Some later well-known experimental writers of the 1970s and 1980s were Italo Calvino, Michael Ondaatje, and Julio Cortázar. Calvino's most famous books are If on a winter's night a traveler, where some chapters depict the reader preparing to read a book titled If on a winter's night a traveler while others form the narrative and Invisible Cities, where Marco Polo explains his travels to Kubla Khan although they are merely accounts of the very city in which they are chatting. Ondaatje's The Collected Works of Billy the Kid uses a scrapbook style to tell its story while Cortázar's Hopscotch can be read with the chapters in any order.
Argentine Julio Cortázar and the naturalized Brazilian writer Clarice Lispector, both Latin American writers who have created masterpieces in experimental literature of 20th and 21st century, mixing dreamscapes, journalism, and fiction; regional classics written in Spanish include the Mexican novel "Pedro Paramo" by Juan Rulfo, the Colombian family epic "One Hundred Years of Solitude" by Gabriel Garcia Marquez, the Peruvian political history "The War of the End of the World" by Mario Vargas Llosa, the Puerto Rican Spanglish dramatic dialogue "Yo-Yo Boing!" by Giannina Braschi, and the Cuban revolutionary novel "Paradise" by Lezama Lima.
Contemporary American authors David Foster Wallace, Giannina Braschi, and Rick Moody, combine some of the experimental form-play of the 1960s writers with a more emotionally deflating, irony, and a greater tendency towards accessibility and humor. Wallace's Infinite Jest is a maximalist work describing life at a tennis academy and a rehab facility; digressions often become plotlines, and the book ultimately features over 100 pages of footnotes. Other writers like Nicholson Baker were noted for their minimalism in novels such as The Mezzanine, about a man who rides an escalator for 140 pages. American author Mark Danielewski combined elements of a horror novel with formal academic writing and typographic experimentation in his novel House of Leaves.
Greek author Dimitris Lyacos in Z213: Exit combines, in a kind of a modern-day palimpsest, the diary entries of two narrators in a heavily fragmented text, interspersed with excerpts from the biblical Exodus, to recount a journey along which the distinct realities of inner self and outside world gradually merge.

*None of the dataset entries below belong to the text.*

Cu3 0.00054 0.00176 -0.00012
Cu4 -0.00100 -0.00129 0.00083
Li1 -0.00008 0.00011 -0.00008
Li2 -0.00013 0.00073 -0.00070
Li3 0.00024 -0.00018 -0.00071
Li4 -0.00138 0.00069 -0.00067
Li5 -0.00096 0.00068 -0.00160
Li6 -0.00051 -0.00025 -0.00095
Li7 -0.00041 -0.00038 -0.00092
Li8 0.00023 0.00001 -0.00114
Li9 0.00076 -0.00016 0.00015
Li10 -0.00057 -0.00011 0.00080
Li11 0.00111 0.00280 0.00053
Li12 0.00076 -0.00016 -0.00184
Li13 -0.00132 0.00069 0.00010
Li14 -0.00075 -0.00250 0.00048
Li15 0.00142 0.00366 -0.00016
Li16 0.00158 0.00357 0.00182
Li17 0.00114 0.00699 0.00051
Li18 -0.00024 -0.00220 0.00030
Li19 0.00144 -0.00044 0.00027
Ag1 -0.00060 -0.00038 0.00028
Ag2 -0.00116 -0.00022 0.00041
K1 -0.00037 -0.00069 -0.00007
K2 0.00165 0.00006 -0.00133
Cl1 -0.00334 0.00781 0.00259
Cl2 0.00018 0.00069 0.00015
Cl3 -0.00022 0.00080 -0.00105
Cl4 -0.00025 0.00012 0.00123
Cl5 0.00167 0.00233 -0.00055
Cl6 0.00861 0.00478 -0.00363
Cl7 0.00004 0.00115 -0.00032
Cl8 -0.00017 0.00096 -0.00004
Cl9 -0.00112 0.00259 0.00122
Cl10 -0.01186 -0.04568 0.00418
Cl11 0.00086 0.00034 0.00218
Cl12 -0.00313 0.00669 -0.00541
Cl13 0.00022 -0.00060 -0.00037
Cl14 0.00074 0.00132 -0.00092
Cl15 0.00004 0.00044 0.00083
Cl16 0.00042 -0.00141 -0.00056
Cl17 0.00061 -0.00051 0.00206
Cl18 -0.00014 0.00073 0.00037
Cl19 -0.00086 0.00023 0.00058
Cl20 -0.00082 -0.00050 -0.00097
Cl21 0.00068 -0.00038 0.00044
Cl22 -0.00039 0.00012 0.00020
Cl23 0.00155 -0.00012 0.00181
Cl24 -0.00243 0.00370 -0.00784
Cl25 -0.00007 -0.00047 0.00024
Cl26 0.00075 -0.00042 0.00157
Cl27 -0.00108 -0.00205 0.00084
Cl28 -0.00035 0.00083 -0.00025
Cl29 0.00075 -0.00088 -0.00030
Cl30 0.00084 0.00088 0.00027
Cl31 0.00531 0.00532 0.00531
Cl32 0.00023 0.00003 0.00058

Cl10 moved by -0.00396 -0.01447 0.00001
Na1 0.00098 -0.00013 0.00013
Na2 -0.00090 0.00024 0.00003
Na3 -0.00034 -0.00018 -0.00020
Na4 0.00113 -0.00051 0.00086
Na5 -0.00081 0.00034 0.00044
Cu1 -0.00058 -0.00030 -0.00073
Cu2 -0.00022 -0.00010 0.00002
Cu3 -0.00043 -0.00075 -0.00019
Cu4 -0.00038 0.00057 0.00035
Li1 -0.00004 0.00019 -0.00018
Li2 -0.00007 0.00063 -0.00059
Li3 0.00017 -0.00041 -0.00052
Li4 -0.00094 0.00048 0.00031
Li5 0.00032 0.00001 0.00060
Li6 -0.00062 -0.00033 -0.00079
Li7 -0.00038 -0.00025 -0.00097
Li8 0.00024 0.00038 -0.00140
Li9 -0.00068 -0.00003 -0.00203
Li10 0.00005 -0.00017 -0.00247
Li11 -0.00076 -0.00357 0.00049
Li12 0.00014 0.00031 0.00138
Li13 0.00058 -0.00052 -0.00127
Li14 0.00046 0.00240 0.00050
Li15 -0.00047 -0.00370 -0.00041
Li16 -0.00090 -0.00350 0.00078
Li17 -0.00170 -0.00825 0.00102
Li18 0.00085 0.00273 0.00032
Li19 -0.00073 0.00055 0.00048
Ag1 0.00041 -0.00034 -0.00139
Ag2 0.00085 -0.00076 0.00174
K1 0.00010 0.00123 -0.00004
K2 -0.00116 -0.00053 0.00180
Cl1 0.00355 -0.00726 -0.00329
Cl2 0.00019 -0.00099 0.00050
Cl3 0.00010 -0.00093 -0.00066
Cl4 -0.00008 0.00005 0.00056
Cl5 0.00033 -0.00243 -0.00046
Cl6 -0.00844 -0.00493 0.00394
Cl7 -0.00001 -0.00044 -0.00028
Cl8 -0.00059 -0.00107 0.00003
Cl9 0.00156 -0.00213 -0.00184
Cl10 0.01254 0.04585 -0.00437
Cl11 -0.00230 -0.00118 -0.00466
Cl12 0.00159 -0.00623 0.00563
Cl13 -0.00008 -0.00024 -0.00055
Cl14 -0.00063 0.00041 0.00023
Cl15 0.00031 0.00133 0.00084
Cl16 0.00046 0.00140 -0.00071
Cl17 0.00073 -0.00014 0.00205
Cl18 0.00035 0.00028 0.00053
Cl19 -0.00086 0.00015 0.00083
Cl20 -0.00034 0.00157 -0.00103
Cl21 0.00063 -0.00034 0.00155
Cl22 -0.00050 -0.00009 -0.00003
Cl23 0.00155 0.00003 0.00263
Cl24 0.00028 -0.00503 0.00605
Cl25 0.00014 0.00067 0.00028
Cl26 0.00097 -0.00036 0.00028
Cl27 -0.00001 0.00184 0.00042
Cl28 -0.00049 0.00003 -0.00054
Cl29 0.00035 0.00052 -0.00026
Cl30 0.00036 -0.00126 0.00030
Cl31 -0.00602 -0.00499 -0.00638
Cl32 0.00020 0.00014 0.00038

Cl10 moved by 0.00303 0.00501 0.01381
Na1 0.00072 0.00026 -0.00007
Na2 0.00008 0.00001 0.00136
Na3 0.00031 -0.00046 -0.00101
Na4 -0.00088 -0.00004 0.00232
Na5 0.00027 -0.00022 -0.00023
Cu1 -0.00044 -0.00011 -0.00099
Cu2 0.00056 -0.00050 -0.00204
Cu3 0.00010 0.00088 -0.00030
Cu4 -0.00094 -0.00079 0.00142
Li1 -0.00009 0.00017 -0.00077
Li2 -0.00086 0.00084 -0.00212
Li3 0.00142 -0.00059 -0.00160
Li4 -0.00144 0.00034 -0.00128
Li5 -0.00078 0.00041 -0.00164
Li6 -0.00038 -0.00034 -0.00161
Li7 -0.00036 -0.00035 -0.00170
Li8 0.00020 0.00017 -0.00174
Li9 -0.00003 0.00008 -0.00124
Li10 0.00027 0.00089 -0.00075
Li11 -0.00497 0.00219 0.00627
Li12 0.00056 -0.00117 -0.00138
Li13 -0.00072 0.00040 -0.00029
Li14 -0.00025 -0.00103 0.00085
Li15 0.00803 -0.00062 0.01167
Li16 0.00068 0.00115 0.00435
Li17 0.00023 0.00252 0.00331
Li18 -0.00002 -0.00062 0.00066
Li19 0.00059 0.00002 0.00124
Ag1 0.00022 -0.00017 -0.00127
Ag2 -0.00116 -0.00073 0.00174
K1 -0.00034 0.00000 -0.00010
K2 -0.01107 0.00188 0.01190
Cl1 -0.00201 0.00533 0.00010
Cl2 0.00021 0.00010 0.00030
Cl3 -0.00010 0.00026 -0.00177
Cl4 -0.00029 0.00051 0.00159
Cl5 0.00135 0.00084 -0.00138
Cl6 0.00108 0.00011 -0.00194
Cl7 0.00001 0.00058 -0.00084
Cl8 -0.00047 0.00036 0.00029
Cl9 -0.00073 0.00247 0.00018
Cl10 0.00291 -0.01513 -0.05741
Cl11 0.00206 0.00232 0.00321
Cl12 -0.00063 -0.00215 -0.00007
Cl13 -0.00036 -0.00020 0.00019
Cl14 0.00000 0.00052 -0.00083
Cl15 0.00013 0.00079 0.00179
Cl16 0.00187 -0.00087 -0.00189
Cl17 0.00076 -0.00049 0.00278
Cl18 0.00013 0.00037 0.00073
Cl19 -0.00090 0.00011 0.00122
Cl20 0.00133 -0.00025 -0.00110
Cl21 0.00075 -0.00074 0.00179
Cl22 -0.00046 0.00024 0.00141
Cl23 0.00137 -0.00036 0.00260
Cl24 -0.00107 -0.00551 0.00205
Cl25 0.00071 -0.00033 0.00113
Cl26 0.00109 -0.00006 0.00222
Cl27 -0.00404 0.00006 0.01345
Cl28 -0.00047 0.00064 0.00024
Cl29 0.00022 -0.00032 -0.00034
Cl30 0.00092 0.00013 0.00097
Cl31 0.00499 0.00596 0.00330
Cl32 0.00014 0.00021 0.00108

Cl10 moved by -0.00303 -0.00501 -0.01381
Na1 0.00097 -0.00020 0.00056
Na2 -0.00005 -0.00050 -0.00035
Na3 -0.00038 -0.00003 -0.00014
Na4 0.00067 -0.00038 -0.00004
Na5 -0.00046 0.00024 0.00013
Cu1 -0.00059 -0.00057 -0.00013
Cu2 -0.00020 0.00018 0.00057
Cu3 -0.00001 0.00012 -0.00002
Cu4 -0.00043 0.00006 -0.00025
Li1 -0.00003 0.00013 0.00050
Li2 0.00065 0.00052 0.00081
Li3 -0.00099 0.00000 0.00037
Li4 -0.00088 0.00082 0.00092
Li5 0.00014 0.00027 0.00064
Li6 -0.00075 -0.00023 -0.00013
Li7 -0.00042 -0.00028 -0.00019
Li8 0.00027 0.00023 -0.00078
Li9 0.00011 -0.00026 -0.00063
Li10 -0.00079 -0.00116 -0.00091
Li11 0.00507 -0.00295 -0.00520
Li12 0.00034 0.00131 0.00093
Li13 -0.00003 -0.00022 -0.00087
Li14 -0.00004 0.00092 0.00013
Li15 -0.00639 0.00033 -0.01145
Li16 -0.00020 -0.00194 -0.00173
Li17 -0.00056 -0.00275 -0.00167
Li18 0.00063 0.00115 -0.00005
Li19 0.00012 0.00009 -0.00050
Ag1 -0.00040 -0.00055 0.00015
Ag2 0.00084 -0.00024 0.00040
K1 0.00008 0.00055 -0.00002
K2 0.01210 -0.00236 -0.01181
Cl1 0.00228 -0.00487 -0.00087
Cl2 0.00016 -0.00040 0.00035
Cl3 -0.00002 -0.00039 0.00006
Cl4 -0.00004 -0.00034 0.00020
Cl5 0.00065 -0.00094 0.00038
Cl6 -0.00069 -0.00016 0.00216
Cl7 0.00002 0.00012 0.00025
Cl8 -0.00029 -0.00047 -0.00031
Cl9 0.00116 -0.00201 -0.00079
Cl10 -0.00329 0.01524 0.05649
Cl11 -0.00358 -0.00327 -0.00580
Cl12 -0.00097 0.00274 0.00016
Cl13 0.00050 -0.00065 -0.00112
Cl14 0.00010 0.00122 0.00015
Cl15 0.00023 0.00098 -0.00013
Cl16 -0.00100 0.00086 0.00063
Cl17 0.00058 -0.00015 0.00133
Cl18 0.00008 0.00063 0.00017
Cl19 -0.00082 0.00028 0.00019
Cl20 -0.00252 0.00134 -0.00089
Cl21 0.00057 0.00002 0.00020
Cl22 -0.00043 -0.00021 -0.00122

In the early 21st century, many examples of experimental literature reflect the emergence of computers and digital technologies, some of them actually using the medium on which they are reflecting. Such writing has been variously referred to electronic literature, hypertext, and codework. Others have focused on exploring the plurality of narrative point of views, like the Uruguayan American writer Jorge Majfud in La reina de América and La ciudad de la luna.